C++: Word Break

Thought Process

The Word Break problem requires determining if a string can be segmented into space-separated words from a given dictionary. Here are two approaches:

Approach 1: Dynamic Programming - First, we create a states array where states[i] indicates if substring s[0...i-1] is breakable or not. At each position, we check all dictionary words that could end there. If we find a word that matches and connects to a previous breakable state, we update the state accordingly. Finally, states[len] indicates whether a string of length 'len' is breakable or not.

Approach 2: Trie with Memoization - Here, we build a Trie from the dictionary words for efficient prefix searches. Further, we perform DFS (with memoization) & store results of subproblems in a map to avoid recomputation. After each valid word match, recursively check if the remaining substring can be broken or not.
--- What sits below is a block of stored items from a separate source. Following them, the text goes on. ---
DFT results

BaGa2GeSe6 in P1; r2SCAN+rVV10 shifted to the HSE06 gap; refractive index n (λ → ∞): 2.58; ion-clamped dielectric constant: 6.67; index of refraction n for 589 nm light: 2.79; optical birefringence (λ → ∞): 0.095; optical anisotropy Δn (589 nm): 0.132; reciprocal dispersive power: 8.9
VTiRb$_{2}$S$_{4}$ in Fddd; r2SCAN+rVV10; μ_0M_s: 0.15 T
ZnCeKSe$_{3}$ in Cmcm; HSE06; calculated smallest direct band-gap energy E$_{g}$,dir: 3.05 eV
Al$_{8}$Cu$_{4}$Lu in I4/mmm; r2SCAN; average QTAIM charge of Lu: 1.45 e; average QTAIM charge of Cu: -1.55 e; average QTAIM charge of Al: 0.60 e
PdRhHf$_{4}$ in Cmmm; r2SCAN; elastic modulus c$_{11}$: 243 GPa; elastic modulus c$_{12}$: 118 GPa; elastic modulus c$_{13}$: 105 GPa; elastic modulus c$_{22}$: 195 GPa; elastic modulus c$_{23}$: 118 GPa; elastic modulus c$_{33}$: 244 GPa
IrScBa$_{2}$O$_{6}$ in Fm$\bar{3}$m; r2SCAN; electric field gradient V$_{zz}$ at Ba: 0.00 ×10²¹ V/m²; electric field gradient V$_{zz}$ at Sc: 0.00 ×10²¹ V/m²; electric field gradient V$_{zz}$ at Ir: 0.00 ×10²¹ V/m²; electric field gradient V$_{zz}$ at O: 8.00 ×10²¹ V/m²; asymmetry parameter η of the O EFG tensor: 0.00; absolute value of the nuclear quadrupole coupling constant of oxygen: 4.96 MHz
Sn$_{3}$Pd$_{5}$Ba$_{2}$ in Ibam; r2SCAN; atomic volume: 23.5 Å^3/atom
HfVF6 in Fm-3m; GW (G0W0@r2SCAN); calculated bandgap: 4.81 eV
Zn$_{3}$Ru$_{4}$Nb$_{2}$ in P$\bar{3}$m1; r2SCAN; ⟨V$_{Bader}$⟩(Nb): 12.8 Å3; ⟨V$_{Bader}$⟩(Ru): 17.3 Å3; ⟨V$_{Bader}$⟩(Zn): 11.8 Å3
Zn$_{2}$Au$_{3}$Mg in P4/mmm; r2SCAN; PDOS(E$_{F}$) of gold 5d orbitals per eV per atom of Au: 0.049; PDOS(E$_{F}$) of zinc 3d orbitals per eV per atom of Zn: 0.004
Sc$_{6}$P$_{2}$S in P2$_{1}$/c; r2SCAN; D(E$_{F}$): 0.87 per eV per atom
Ti$_{5}$P$_{3}$O in P6$_{3}$/mcm; r2SCAN; nearest-neighbour bond length d(Ti–O): 2.17 Å; nearest-neighbour bond length d(Ti–P): 2.50 Å
Ba2RhGa2 in C2/m; r2SCAN; D(E$_{F}$): 0.62 per eV per atom
AgCoCl3 in C2/c; r2SCAN+U+rVV10; energy above the convex hull: 54 meV/atom; crystallographic density D$_{x}$: 3.88 g/cm3
MoBr3 in P63/mcm; r2SCAN+U+rVV10; electric field gradient V$_{zz}$ at Mo: -0.79 ×10²¹ V/m²; asymmetry parameter η of the Mo EFG tensor: 0.00; absolute value of the nuclear quadrupole coupling constant of molybdenum: 0.420 MHz; highest pure quadrupole resonance frequency of molybdenum: 0.126 MHz; electric field gradient V$_{zz}$ at Br: -28.6 ×10²¹ V/m²; asymmetry parameter η of the Br EFG tensor: 0.25
HgBr in I4/mmm; r2SCAN+rVV10; ΔE$_{f}$: -0.49 eV/atom [experiment: formation enthalpy -213.2 kJ/mol for Hg2Br2 (calorimetry)]
GaNi$_{6}$Mn in P4/mmm; r2SCAN; elastic modulus c$_{11}$: 264 GPa; elastic modulus c$_{12}$: 154 GPa; elastic modulus c$_{13}$: 161 GPa; elastic modulus c$_{33}$: 258 GPa; elastic modulus c$_{44}$: 136 GPa; elastic modulus c$_{66}$: 134 GPa
Ga$_{2}$VNb in P4/mmm; r2SCAN; absorption cross section per unit volume of a small sphere in water from 400 to 700 nm: 16 μm²/μm³; absorption cross section per unit volume of a small sphere in water from 700 to 1350 nm: 4.2 μm²/μm³
C$_{11}$H$_{15}$CuN$_{3}$O$_{5}$ in P$\bar{1}$; r2SCAN+rVV10; energy above the convex hull: 148 meV/atom; atomisation energy per atom: 4.76 eV/atom; crystallographic density D$_{x}$: 1.78 g/cm3
Ba5Dy8Zn4O21 in I4/m; r2SCAN; ΔE$_{f}$: -3.18 eV/atom
YbCN$_{3}$H$_{3}$ in P6$_{3}$/m; r2SCAN; ⟨V$_{Bader}$⟩(Yb): 15.8 Å3; ⟨V$_{Bader}$⟩(C): 5.3 Å3; ⟨V$_{Bader}$⟩(N): 15.5 Å3; ⟨V$_{Bader}$⟩(H): 4.4 Å3
K$_{2}$Be(SeO$_{4}$)$_{2}$·2H$_{2}$O in P2$_{1}$/c; r2SCAN; K$_{0}$: 26 GPa
CsBeF3 in Pnma; r2SCAN shifted to the HSE06 gap; optical absorption edge at 1 μm⁻¹ (direct transitions only): 9.25 eV; calculated absorption onset energy minus bandgap: 0.33 eV; optical absorption edge at 10 μm⁻¹ (direct transitions only): 10.15 eV; linear absorption coefficient (direct transitions, 589 nm): 0.00 per μm; ideal solar cell efficiency for a 0.5 μm thick absorber with direct absorption only: 0.0 %
NaLi2TiBr6 in P1; r2SCAN+U+rVV10; absolute value of the nuclear quadrupole coupling constant of titanium: 51.6 MHz; highest pure quadrupole resonance frequency of titanium: 11.1 MHz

Approach 1: Dynamic Programming

class Solution {
public:
    bool wordBreak(string s, vector<string>& wordDict) {

        int len = s.size();

        // states[i] tell whether string till ith index is breakable or not.
        vector<bool> states(len, false);
        states[0] = true;

        for (int i = 1; i <= len; i++) {

            for (int j = 0; j < wordDict.size(); j++) {

                string str = wordDict[j];
                int start = i - str.size();
                if (start >= 0 && states[start] == true && s.substr(start, str.size()) == str) {
                    states[i] = true;
                }
            }
        }
        return states[len];
    }
};

Approach 2: Trie with Memoization

class Solution {
public:
    struct TrieNode {

        TrieNode* children[26];
        bool isLastCharacter;

        TrieNode() {
            isLastCharacter = false;
            for (int i = 0; i < 26; i++)
                children[i] = NULL;
        }
    };

    // Memorizing the solution to avoid calculating the overlapping sub
    // problems. It will tell whether a substring starting from ith character is
    // breakable or not.
    unordered_map<int, bool> mp;
    bool wordBreak(string s, vector<string>& wordDict) {

        TrieNode* root = new TrieNode();

        // Store all words of dictionary in the Trie
        for (int i = 0; i < wordDict.size(); i++) {

            string str = wordDict[i];
            insert(root, str);
        }

        bool isBreakable = search(root, s, 0);
        return isBreakable;
    }

    void insert(TrieNode* root, string str) {

        TrieNode* copy = root;
        for (int i = 0; i < str.size(); i++) {

            char ch = str[i];
            if (copy->children[ch - 'a'] == NULL)
                copy->children[ch - 'a'] = new TrieNode();

            copy = copy->children[ch - 'a'];
        }
        copy->isLastCharacter = true;
    }

    bool search(TrieNode* root, string str, int idx) {

        if (idx == str.size())
            return true;

        if (mp.contains(idx))
            return mp[idx];

        TrieNode* copy = root;
        for (int i = idx; i < str.size(); i++) {

            char ch = str[i];
            if (copy->children[ch - 'a'] == NULL) {
                mp.insert({i, false});
                return false;
            }
            copy = copy->children[ch - 'a'];

            if (copy->isLastCharacter) {

                // Now, once we memorize this sub problem, it will be used in
                // future iterations when search(root,str,i+1)--> false.
                if (search(root, str, i + 1)) {
                    mp.insert({i, true});
                    return true;
                }
            }
        }
        mp.insert({idx,false});
        return false;
    }
};

Code Complexity

Time Complexity: O(n³) for DP & O(n²) for Trie

DP approach has nested loops O(n²) with substring operations O(n). Trie approach reduces to O(n²) with memoization.

Space Complexity: O(n + m*k)

DP uses O(n) space, Trie uses additional space for dictionary storage where 'n' is string length, 'm' is dictionary size, and 'k' is average word length.